Passage shown »
Emma Allen from “Bride Wars” (2009)

Sharmatha Shankar
2 min readNov 28, 2020

Emma, played by the beayooootiful Anne Hathaway, is your garden variety ‘nice’ girl. She’s polite, sweet, modest, teaches at a middle school and is a submissive, shell of a person who caves so easily and simply doesn’t know how to say “no”. She’s extremely likable, though.

She’s so used to being the “nice” girl that pleases people, that she never learns how to assert herself. She’s always been the submissive one in her friendship with Liv, her best friend, and that is the case with all the other relationships in her life, be it her colleagues or her fiance. It’s always about the other person. It’s never about Emma.

But there’s so much more to Emma than just the niceness. I suppose some children grow up repeatedly being told that they need to be “good” and “put other people before themselves”, that they end up never being who they truly are. In a way, their self worth comes from thinking that they’re a nice person. They think that’s the only way people will like them. But that isn’t who they really are.

Emma knows it. She knows deep down that that she’s really a different person, but it takes her feud with Liv to admit that to herself and to fully realize it. It took the idea of something really, really important and special to her being taken away, like her wedding not happening the way she always dreamed of it happening, for her to stand up for herself.

The threat comes in the form of her best friend, and that is what makes Emma realize that she needs to start living her life for herself; that saying “no”, and putting yourself first sometimes is so important. She loses a few people in that process, but luckily not Liv herself.

Usually when the less dominant person in any relationship starts asserting themselves, the relationship breaks beyond repair. It’s the ones that truly love and care for you that stay despite the changes. They just get you and are genuinely concerned about your well being even if you’ve had a nasty fight.

I think we’ve all known an Emma, or were Emmas at some point in our lives. Emma’s a great girl in the beginning of ‘Bride Wars’, but do you have the courage to break free of your own shackles and become the brilliant woman she becomes at the end?

Task statement » List every person, real or fictional, who is named in the piece about Emma from "Bride Wars", including its heading lines. Give each one once, in order of first appearance, using the fullest form of the name that appears.

Records supplied »
{"compound": "trigonal ordered Mg0.5Zn0.5Se", "space_group": "No. 156", "system": "-1% [0001] uniaxial strain", "method": "B1WC", "calculated smallest direct gap [eV]": 2.632}
{"compound": "tetragonal Ga2NaKSi2", "space_group": "No. 99", "system": "lattice parameters set to KNaAl2Si2 values", "method": "PBEsol", "remark": "doubtful", "density of states within about 0.2 eV of the Fermi level [states/eV per atom]": 0.140}
{"compound": "tetragonal ordered Ta0.5Nb0.5Mo", "space_group": "No. 123", "method": "r2SCAN", "density of states within about 0.2 eV of the Fermi level [states/eV per atom]": 0.625, "mean Fermi velocity [10⁵ m/s]": 6.949, "Drude plasma energy (mean over directions) [eV]": 7.955, "Drude plasma energy (in the basal plane) [eV]": 7.986, "Drude plasma energy (along c) [eV]": 7.893, "resistivity times mean free path, ρλ (mean over directions) [10⁻¹⁶ Ω m²]": 6.864}
{"compound": "Ba2La4S7O", "space_group": "R3m", "method": "r2SCAN", "mean electronic relative permittivity": 4.549, "long-wavelength refractive index (mean over directions)": 2.133, "birefringence (extraordinary less ordinary index)": 0.023}
{"compound": "Ca2ZnSSe2", "space_group": "Cmc21", "method": "PBEsol", "mean electron effective mass [electron masses]": 0.29}
{"compound": "YLiSe2", "space_group": "P-3m1", "method": "LDA (VWN)", "mean electron effective mass [electron masses]": 0.50}
{"compound": "orthorhombic CuRuNb2", "space_group": "No. 65", "method": "HSE06", "volume [Å³ per atom]": 15.2}
{"compound": "bixbyite In2O3", "system": "+2.4% isotropic strain within the (001) plane", "method": "r2SCAN", "volume [Å³ per atom]": 13.4, "observed": "unstrained In2O3 (Ia-3): volume 12.94 Å³/atom (diffraction)"}
{"compound": "tetragonal Sr2SeF2", "space_group": "No. 139", "method": "PBEsol+D4+SOC", "remark": "without LO-TO splitting", "highest zone-center phonon frequency [cm⁻¹]": 321}
{"compound": "D019 Co3Mo", "space_group": "No. 194", "method": "r2SCAN", "lowest optical phonon at the zone centre (negative if imaginary) [cm⁻¹]": 130.3}
{"compound": "trigonal Zr3CN2", "space_group": "No. 164", "method": "PET-OMAD-S (machine-learned potential)", "shear modulus (Hill average) [GPa]": 144.1, "Young's modulus (Hill average) [GPa]": 357.3, "elastic constant C11 [GPa]": 412.3, "elastic constant C12 [GPa]": 127.1, "elastic constant C13 [GPa]": 150.4, "elastic constant C33 [GPa]": 380.8}
{"compound": "tetragonal ordered Ge0.125Si0.875", "space_group": "No. 121", "system": "+1% isotropic strain within the (001) plane", "method": "r2SCAN", "strain normal to the (001) plane [%]": -0.727}
{"compound": "tetragonal CoZn2MnSe4", "space_group": "No. 111", "system": "-0.75% [001] uniaxial strain", "method": "AM05", "net magnetic moment [μB per atom]": 0.93}
{"compound": "Hf2Pt2GaSb", "space_group": "I-42d", "method": "PET-OMAD-S (machine-learned potential)", "bulk modulus [GPa]": 147}
{"compound": "MgCu4P2", "space_group": "P42/mnm", "method": "PET-OMAD-S (machine-learned potential)", "lowest optical phonon at the zone centre (negative if imaginary) [cm⁻¹]": 73.15}
{"compound": "rhombohedral AlZnPSe", "space_group": "No. 160", "method": "LAK", "remark": "doubtful: it includes the strain energy of another functional's geometry", "formation energy [eV per atom]": -0.81}
{"compound": "monoclinic SiC3N4", "space_group": "No. 6", "method": "HISS", "calculated band gap [eV]": 3.34}
{"compound": "trigonal GaIn2PSb2", "space_group": "No. 156", "method": "PET-OMat-S (machine-learned potential)", "shear modulus (Hill average) [GPa]": 23.04, "Young's modulus (Hill average) [GPa]": 58.83, "elastic constant C11 [GPa]": 78.61, "elastic constant C12 [GPa]": 28.19, "elastic constant C13 [GPa]": 23.27, "elastic constant C33 [GPa]": 88.71}
{"compound": "orthorhombic Ga3InAs2Sb2", "space_group": "No. 38", "method": "PBEsol", "elastic Debye temperature [K]": 258.7}
{"compound": "orthorhombic AgYSrTe3", "space_group": "No. 63", "method": "PBEsol", "hole mass (harmonic mean over directions) [m_e]": 0.264, "shear modulus (Hill average) [GPa]": 13.57, "Young's modulus (Hill average) [GPa]": 36.68, "Poisson's ratio (Hill average)": 0.351, "longitudinal speed of sound in a polycrystal [km/s]": 3.078}
{"compound": "trigonal Ti6O", "space_group": "No. 162", "system": "+1% [11-20] uniaxial strain", "method": "PBEsol+DMFT", "largest lasting moment of a d shell in the paramagnet [μB]": 0.139, "largest instantaneous moment of a d shell [μB]": 1.652, "mass enhancement of the quasiparticles": 1.253}
{"compound": "TiCoPtGa", "space_group": "I-4m2", "system": "at 4 GPa", "method": "r2SCAN", "volume [Å³ per atom]": 13.3}
{"compound": "rhombohedral AuGeP", "space_group": "No. 160", "method": "r2SCAN", "formation energy [eV per atom]": -0.13}
{"compound": "monoclinic WKCsO2F4", "space_group": "No. 8", "method": "PBEsol", "volume [Å³ per atom]": 18.1}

Answer to this exercise » Emma Allen, Sharmatha Shankar, Anne Hathaway and Liv.